- _EXERCISE_: Reproduce exactly, and only, the lines below from the one containing "As measured, NdRu2Si2" through the one containing "Simulation summary".

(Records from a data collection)
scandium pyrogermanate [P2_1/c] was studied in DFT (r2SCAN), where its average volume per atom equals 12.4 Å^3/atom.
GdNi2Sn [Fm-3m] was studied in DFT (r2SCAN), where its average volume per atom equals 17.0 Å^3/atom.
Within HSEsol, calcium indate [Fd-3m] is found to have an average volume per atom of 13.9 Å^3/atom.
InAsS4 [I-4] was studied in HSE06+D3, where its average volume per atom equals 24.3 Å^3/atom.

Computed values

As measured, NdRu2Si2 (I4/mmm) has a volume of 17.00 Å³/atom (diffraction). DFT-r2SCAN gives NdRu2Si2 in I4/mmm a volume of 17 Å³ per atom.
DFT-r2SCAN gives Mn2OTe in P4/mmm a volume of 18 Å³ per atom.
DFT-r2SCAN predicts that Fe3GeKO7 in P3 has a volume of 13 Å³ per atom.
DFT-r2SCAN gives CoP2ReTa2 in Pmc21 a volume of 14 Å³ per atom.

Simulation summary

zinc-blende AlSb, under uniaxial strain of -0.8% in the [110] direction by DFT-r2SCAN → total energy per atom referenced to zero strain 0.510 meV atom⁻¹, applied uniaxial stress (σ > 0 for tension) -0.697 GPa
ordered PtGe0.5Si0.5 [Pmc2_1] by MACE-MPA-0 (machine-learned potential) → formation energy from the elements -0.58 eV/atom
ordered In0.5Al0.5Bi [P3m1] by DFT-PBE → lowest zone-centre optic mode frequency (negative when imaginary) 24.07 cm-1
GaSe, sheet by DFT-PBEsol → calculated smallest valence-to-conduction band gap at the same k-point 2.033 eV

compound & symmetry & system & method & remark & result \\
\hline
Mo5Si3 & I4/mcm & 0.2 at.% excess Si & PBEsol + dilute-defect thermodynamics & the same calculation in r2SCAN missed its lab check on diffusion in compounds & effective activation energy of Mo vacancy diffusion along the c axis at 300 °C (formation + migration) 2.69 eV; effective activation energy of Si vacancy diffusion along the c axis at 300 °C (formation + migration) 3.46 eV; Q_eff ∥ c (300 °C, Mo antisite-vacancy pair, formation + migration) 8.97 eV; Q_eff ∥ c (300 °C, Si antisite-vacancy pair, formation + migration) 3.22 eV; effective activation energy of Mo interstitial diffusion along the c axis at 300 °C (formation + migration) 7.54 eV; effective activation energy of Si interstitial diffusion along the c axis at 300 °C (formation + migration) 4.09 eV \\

- _WRITTEN SOLUTION_:
As measured, NdRu2Si2 (I4/mmm) has a volume of 17.00 Å³/atom (diffraction). DFT-r2SCAN gives NdRu2Si2 in I4/mmm a volume of 17 Å³ per atom.
DFT-r2SCAN gives Mn2OTe in P4/mmm a volume of 18 Å³ per atom.
DFT-r2SCAN predicts that Fe3GeKO7 in P3 has a volume of 13 Å³ per atom.
DFT-r2SCAN gives CoP2ReTa2 in Pmc21 a volume of 14 Å³ per atom.

Simulation summary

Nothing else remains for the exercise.